The blunder was embarrassing, to say the least, but Block graciously broke down the nightmarish shot after his round, multiple times. When he heard that Dustin Johnson also hit a shank during his round on Friday, it made him “feel a little better.”
Block even gave an anti-shank lesson in the media tent when asked what he’d tell his students back home after such a shot.
“What I like to do is set up to the golf ball and swing and hit the ground on the inside of the golf ball. Like not even hit the ball on practice swings. Just take it, hit inside the golf ball a couple of times to feel that space and to get the hands in tight. If you watch a lot of the best players in the world, their hands are extremely close to their body at the moment of impact. A lot of the worst players in the world, their hands are far away from their body at the moment of impact. That's the difference.

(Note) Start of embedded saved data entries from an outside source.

Estimates, from a fitted model

RT ML-estimated phonon thermal conductivity of CdTi(NiSn)2: 3.14 W/(m K)
RT ML-estimated phonon thermal conductivity of La0.8811Pd0.0089Fe4Sb12.02: 1.60 W/(m K)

Formula, Space group, Case, Theory, Remark, Result
La6Ag2Au, Fmmm, -, ML-r²SCAN, -, unscreened Drude plasma energy 3.47 eV
Ba2PtZnAl6, R-3m, -, ML-r²SCAN, -, Fermi velocity v_F (rms) 5.41 ×10⁵ m/s
SrCrGa3, Cmcm, -, ML-r²SCAN, -, DOS at E_F 0.316 per eV per atom
Zr4TiNbAl3Te3, Fdd2, -, ML-r²SCAN, -, resistivity–mean free path product along the worst axis 50.0 ×10⁻¹⁶ Ω m²
NbI2Cl2, Immm, point defect V(I), ML-DD-RSH-CAM, further charges may be stable, E_c − ε(+1/0) 0.92 eV
YHfMgScCu4, P4/mmm, -, ML-r²SCAN, -, ρ × λ (best axis) 12.3 ×10⁻¹⁶ Ω m²
BaSnO3, I4/mcm, "point defect V(Sn), growth conditions giving the lowest defect formation energy", ML-r2SCAN with HSE06 band edges, further charges may be stable, formation energy at the VBM for charge state 0 6.48 eV
Ba2CaMgAg3, P1, -, ML-r²SCAN, -, bulk modulus 25 GPa
BeCdSi2P4, I-4, -, ML-r²SCAN, -, absolute value of the hydrostatic piezoelectric charge coefficient 0.00 pC/N
ordered AgI0.2Br0.8, I4/mmm, -, ML-r2SCAN + spin-orbit coupling, -, conduction-electron spin splitting 0.0 meV
CoV6O16, P2/m, -, ML-r2SCAN+U and HSE06, -, infrared intensity I_IR of the strongest IR-active phonon 8411 km/mol
P21/m V2O5(001) on Pnma Sb2S3(100), -, -, ML-r2SCAN+rVV10, -, interface dipole barrier 1.52 eV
# Predictions of a model fitted to DFT for materials that may not exist (not first-principles results)

ML-r2SCAN+rVV10 run on rhombohedral Ti₅Al₂C₃(0001) on rhombohedral RbDyS₂(0001) (remark: this method failed a lab check) finished: ideal work of separation = 0.3 J/m^2
ML-r2SCAN+rVV10 run on B1 NaI(100) on orthorhombic CaSO₄(001) (remark: this method failed a lab check) finished: ideal work of separation = 0.3 J/m^2
ML-r2SCAN+rVV10 run on inverse perovskite Ti₃InN(100) on cubic Si(111) (remark: this method failed a lab check) finished: ideal work of separation = 3.1 J/m^2
ML-r2SCAN+rVV10 run on hexagonal NbN(101̄0) on cubic AlP(100), coincidence cell 2 (remark: this method failed a lab check) finished: ideal work of separation = 1.4 J/m^2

Lu4HfO8 (space group Cmcm) was studied in ML-r²SCAN, where its E_form equals -3.8 eV atom⁻¹.

MgSn3Se4 (space group Pm-3m) was studied in ML-r²SCAN, where its E_form equals -0.6 eV atom⁻¹.

Within ML-r²SCAN, HfZr7O16 (space group P1) is found to have an E_form of -3.7 eV atom⁻¹.

Within ML-r2SCAN+rVV10, TaSnN3 (space group Cmc21) is found to have an E_form of -0.6 eV atom⁻¹.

Surrogate-model predictions for possibly hypothetical materials (not simulated directly)

YTa2Pd9 intermetallic in No. 123; ML-r²SCAN; plasma frequency ωp: 2.79 eV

- TlTiVO5 (Pna21, No. 33), O self-interstitial, in the growth environment that most promotes this defect: ML-r2SCAN with HSE06 band edges (remark: further charges may be stable) defect formation enthalpy with the Fermi energy at midgap 1.9 eV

Learned estimates of DFT results for known or invented materials (not first-principles results)

With ML-DFT (r2SCAN), we obtain for Dy<sub>4</sub>Cu<sub>4</sub>SiPt<sub>3</sub> (C2/m) an inverse volume compressibility of 116 GPa.

With ML-DFT (r2SCAN), we obtain for AgPdTe<sub>2</sub> (Pmma) an inverse volume compressibility of 67 GPa.

With ML-DFT (r2SCAN), we obtain for ZrYW (Imma) an inverse volume compressibility of 104 GPa.

With ML-r2SCAN+rVV10, we obtain for Lu<sub>2</sub>ZnSnN (P2<sub>1</sub>/m) an inverse volume compressibility of 90 GPa.

Calculations on Sr2ScCu3In4 (P-4m2) with ML-DFT (r2SCAN) yield an inverse volume compressibility of 55 GPa.

With ML-DFT (r2SCAN), we obtain for Hf<sub>2</sub>Sc<sub>2</sub>Pd (C2/m) an inverse volume compressibility of 92 GPa.

With ML-DFT (r2SCAN), we obtain for Sc2FeRhSb2 (R3m) an inverse volume compressibility of 102 GPa.

Calculations on ScZr<sub>3</sub>Pt<sub>4</sub> (C2/m) with ML-DFT (r2SCAN) yield an inverse volume compressibility of 163 GPa.

With ML-DFT (r2SCAN), we obtain for Ca3In2Si2 (C2/m) an inverse volume compressibility of 45 GPa.

With ML-DFT (r2SCAN), we obtain for MgZn<sub>2</sub>O<sub>3</sub> (Cmmm) an inverse volume compressibility of 184 GPa.

Calculations on Ti<sub>4</sub>ZnPN<sub>2</sub> (P-6m2) with ML-DFT (r2SCAN) yield an inverse volume compressibility of 172 GPa.

Calculations on Sc<sub>5</sub>Ga<sub>2</sub>BPt<sub>3</sub> (P6/mmm) with ML-DFT (r2SCAN) yield an inverse volume compressibility of 119 GPa.

With ML-DFT (r2SCAN), we obtain for Na11Li5Ba14N6 (F-43m) an inverse volume compressibility of 12 GPa.

Calculations on BaNiCuAu (Pmmm) with ML-DFT (r2SCAN) yield an inverse volume compressibility of 64 GPa.

Calculations on OsAsTe (P21/c) with ML-DFT (r2SCAN) yield an inverse volume compressibility of 146 GPa.

Calculations on SrCd<sub>3</sub>Pd<sub>4</sub>O<sub>12</sub> (Cmm2) with ML-r2SCAN+U yield an inverse volume compressibility of 168 GPa.

With ML-DFT (r2SCAN), we obtain for Sc3WRu4 (I4/mmm) an inverse volume compressibility of 189 GPa.

With ML-DFT (r2SCAN), we obtain for Sr8AgSb3O16 (I-42m) an inverse volume compressibility of 103 GPa.

With ML-DFT (r2SCAN), we obtain for Co<sub>5</sub>Si<sub>6</sub> (Cmmm) an inverse volume compressibility of 208 GPa.

Calculations on Zn<sub>12</sub>In<sub>3</sub>Si (P4/mmm) with ML-DFT (r2SCAN) yield an inverse volume compressibility of 72 GPa.

With ML-DFT (r2SCAN), we obtain for MgPtP (P-6m2) an inverse volume compressibility of 125 GPa.

With ML-DFT (r2SCAN), we obtain for KHCO<sub>2</sub> (potassium formate) (Cmcm) an inverse volume compressibility of 23 GPa.

Calculations on Sc3RhO6 (Cmc21) with ML-DFT (r2SCAN) yield an inverse volume compressibility of 180 GPa.

With ML-DFT (r2SCAN), we obtain for Ba<sub>2</sub>RhZn<sub>2</sub> (C2/m) an inverse volume compressibility of 28 GPa.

At the ML-HSE06 + SOC level, ZnO/In0.25Al0.75N on GaN(10−10) (remark: this method failed a lab check) shows a hole barrier from the first layer into the second of 0.28 eV.
At the ML-HSE06 + SOC level, the junction between In$_{0.5625}$Al$_{0.0625}$Ga$_{0.375}$P and Al$_{0.25}$Ga$_{0.75}$As on GaAs(001) (remark: this method failed a lab check) shows a hole barrier from the first layer into the second of -0.34 eV.
At the ML-HSE06 + SOC level, Si0.75Ge0.25/Si0.6875Ge0.3125 on Si(110) (remark: this method failed a lab check) shows a hole barrier from the first layer into the second of -0.07 eV.
At the ML-HSE06 + SOC level, the junction between Al$_{0.1875}$Ga$_{0.8125}$As and Al$_{0.8125}$Ga$_{0.1875}$As$_{0.875}$P$_{0.125}$ on GaAs(001) (remark: this method failed a lab check) shows a hole barrier from the first layer into the second of 0.42 eV.
At the ML-HSE06 + SOC level, Al0.9375Ga0.0625As/In0.375Ga0.625As0.25P0.75 on GaAs(001) (remark: this method failed a lab check) shows a hole barrier from the first layer into the second of -0.22 eV.
At the ML-HSE06 + SOC level, the junction between InAs and Hg$_{0.4375}$Zn$_{0.5625}$S$_{0.4375}$Se$_{0.4375}$Te$_{0.125}$ on ZnTe(001) (remark: this method failed a lab check) shows a hole barrier from the first layer into the second of 0.33 eV.
According to ML-HSE06 + SOC, the junction between Si$_{0.9375}$Ge$_{0.0625}$ and Si$_{0.25}$Ge$_{0.75}$ on Si$_{0.25}$Ge$_{0.75}$(001) (remark: this method failed a lab check) has a hole barrier from the first layer into the second of -0.36 eV.
According to ML-HSE06 + SOC, the junction between CdSe and MgS$_{0.4375}$Te$_{0.5625}$ on ZnTe(001) (remark: this method failed a lab check) has a hole barrier from the first layer into the second of -0.06 eV.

{"formula": "GaAuS3O6F3", "sg": "P21", "case": "(112) surface", "xc": "ML-r2SCAN+rVV10", "ionization potential [eV]": 7.3}
{"formula": "orthorhombic Cd2RhO5", "sg": "#33", "case": "(010) facet", "xc": "ML-r2SCAN meta-GGA", "ionization potential [eV]": 5.9}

Fr2LiCoF6 [Immm]
functional: ML-r2SCAN+U shifted to the HSE06 gap
predicted optical absorption onset relative to Eg: 0.23 eV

Compound & Symmetry & Method & Hole effective mass m$_p$* [mₑ] \\
\hline
Fe$_3$Cu$_2$As$_6$SeO$_{24}$ & R3, no. 146 & ML-r2SCAN+U & 10 \\
ThSe$_2$Cl$_2$ & C2/m, no. 12 & ML-r2SCAN+rVV10 & 1.7 \\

Surrogate-model predictions (not calculations).

ML-r²SCAN gives the (100) surface of Li2UTe2O10 [C2/m] a tensile surface stress τ averaged over in-plane directions of -0.6 N/m.

ML-r²SCAN predicts that Mg3B4H12O3 [Cmc21] has an elastic constant C33 of 64 GPa.

ML-r2SCAN+rVV10 with HSE06 band edges gives Pd on S's site in Li2WS4 [I-42m] (in the growth that favours it most) (remark: further charges may be stable) a formation energy in the +1 charge state with the Fermi level at the valence band maximum of 1.8 eV.

ML-r2SCAN+rVV10 predicts that TaBaO [P4/nmm] has an average imaginary part of the interband relative permittivity (800–2500 nm) of 12.

ML-r²SCAN predicts that Au2Mn2MoGe [P4/mmm] has a vt of 1.8 km/s.

ML-r²SCAN predicts that La2TbO4Cl [P4/mmm] has a me* (∥ ab) of 0.6 m0.

ML-r²SCAN gives CuCaSi3 [Cmmm] a P-wave velocity VP of 7.0 km/s.

ML-r2SCAN with HSE06 band edges predicts that In replacing Hf in Hf2N2Se [P63/mmc] (in the growth that favours it most) (remark: further charges may be stable) has a formation energy in the 0 charge state with the Fermi level at the valence band maximum of 2.6 eV.

ML-r²SCAN predicts that La5B5As6P4 [C2/m] has an intensity reflection coefficient at 633 nm of 40 %.

ML-r2SCAN+rVV10 shifted to the HSE06 gap gives SrMgS2 [Pnma] an optical anisotropy Δn (589 nm) of 0.03.

ML-r2SCAN+rVV10 predicts that amorphous Hf74Al14Sc6Y6 oxynitride with 9% N (remark: a learned potential made the glass) has a mean bond length ⟨d⟩ of 2.09 Å.

ML-r²SCAN predicts that OsRu2Zn3O9 [R-3m] has a degree of spin polarization of the current of -74 %.

ML-r²SCAN predicts that Au4AgMg2Ca [R-3m] has a resistivity–mean free path product (ρλ) of 14 ×10⁻¹⁶ Ω m².

ML-r²SCAN gives PdIr2In3Dy3 [P-62m] an elastic constant C33 of 131 GPa.

ML-r2SCAN+rVV10 with HSE06 band edges predicts that BaMg2Bi2(0001) (P-3m1) contacted by C(0001) (P63/mmc) (remark: this method failed a lab check) has a Schottky barrier to the valence band of -0.4 eV.

ML-r²SCAN predicts that Ca2TaV3Zn3 [P4mm] has an intensity reflection coefficient at 450 nm of 53 %.

ML-r²SCAN predicts that SnCo4Au2Y4 [C2/m] has a real dielectric function ε1(633 nm) of 0.

ML-r2SCAN+rVV10 gives amorphous Si:H (35 at.% H, density 2.139 g/cm³) (remark: a learned potential made the glass; the potential biases the coordination) a ⟨CN⟩ of 4.

ML-r²SCAN gives WAlInO6 [P42nm] a me* (∥ ab) of 1.4 m0.

ML-r2SCAN+rVV10 gives CrGeS3 [R-3] an energy of cohesion of 4.1 eV per atom.

ML-r²SCAN gives Mn4Cr3Ga3Rh2 [R3m] a density of states at the Fermi level of 0.50 per eV per atom.

ML-r²SCAN gives AlSrTi [I-4] a real dielectric function ε1(633 nm) of -1.

ML-r²SCAN gives NbLa3Sb4 [R3] a ρλ product along the best axis of 40 ×10⁻¹⁶ Ω m².

ML-r²SCAN gives Al2In10Ca [Cm] an ε2^inter(0.5 eV) of 204.

ML-r2SCAN+U and HSE06 predicts that GdFe2DyO6 [R3] has a highest polar longitudinal optical phonon frequency of 665 cm-1.

ML-r2SCAN+U and HSE06 gives As2(SeO4)3 [P21/c] an electronic polarizability αe of 25 Å³ per formula unit.

ML-r²SCAN predicts that PtPd7S2 [I4/mmm] has an ε2^inter(1 eV) of 37.

ML-r²SCAN predicts that Pt10Pd5Al15Mn3ScZr4 [P3m1] has an ε2^inter(0.75 eV) of 41.

ML-r2SCAN+rVV10 predicts that V(110) on OsO2(101) (rutile structure) (remark: this method failed a lab check) has an adhesion energy Wad (capped at twice the metal's surface energy) of 5 J/m2.

ML-r²SCAN predicts that W6Ir [R-3] has a daylight transmittance of a 10 nm film of 15 %.

ML-r2SCAN+U predicts that BiFe3O9 [C2/m] has a volumetric mass density of 6.0 g/cm3.

ML-r²SCAN gives Ni27Cr2Al6La [P63/mmc] an average imaginary part of the interband relative permittivity (800–2500 nm) of 57.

“I'm trying to feel a draw, my hands—I'm trying to get it more out to the right and work it to the left. I overdid it, but it is what it is. I'm going—in my head I'm going, you have got to be kidding me right now. I've been flushing it all day. Last couple days the driving range has been like a video game. I see that, and I'm, like, oh, here it comes (laughing),” Block said.
The answer said it all: Block lives and breathes this game, just like the 28,000 club pros around the country. He spoke to the media just like he’d banter with his assistant pros back in SoCal until sundown. He joked about stocking his pro shop with orange hoodies—his Friday scripting—after the round (they already have every other colorway available).
Block’s name might be sandwiched between the best ball strikers in the world today, but when all is said and done this week, he’ll head back to the Arroyo Trabuco driving range: home.
“I'm one of them,” Block said. “100 percent, I'm just your local club pro.”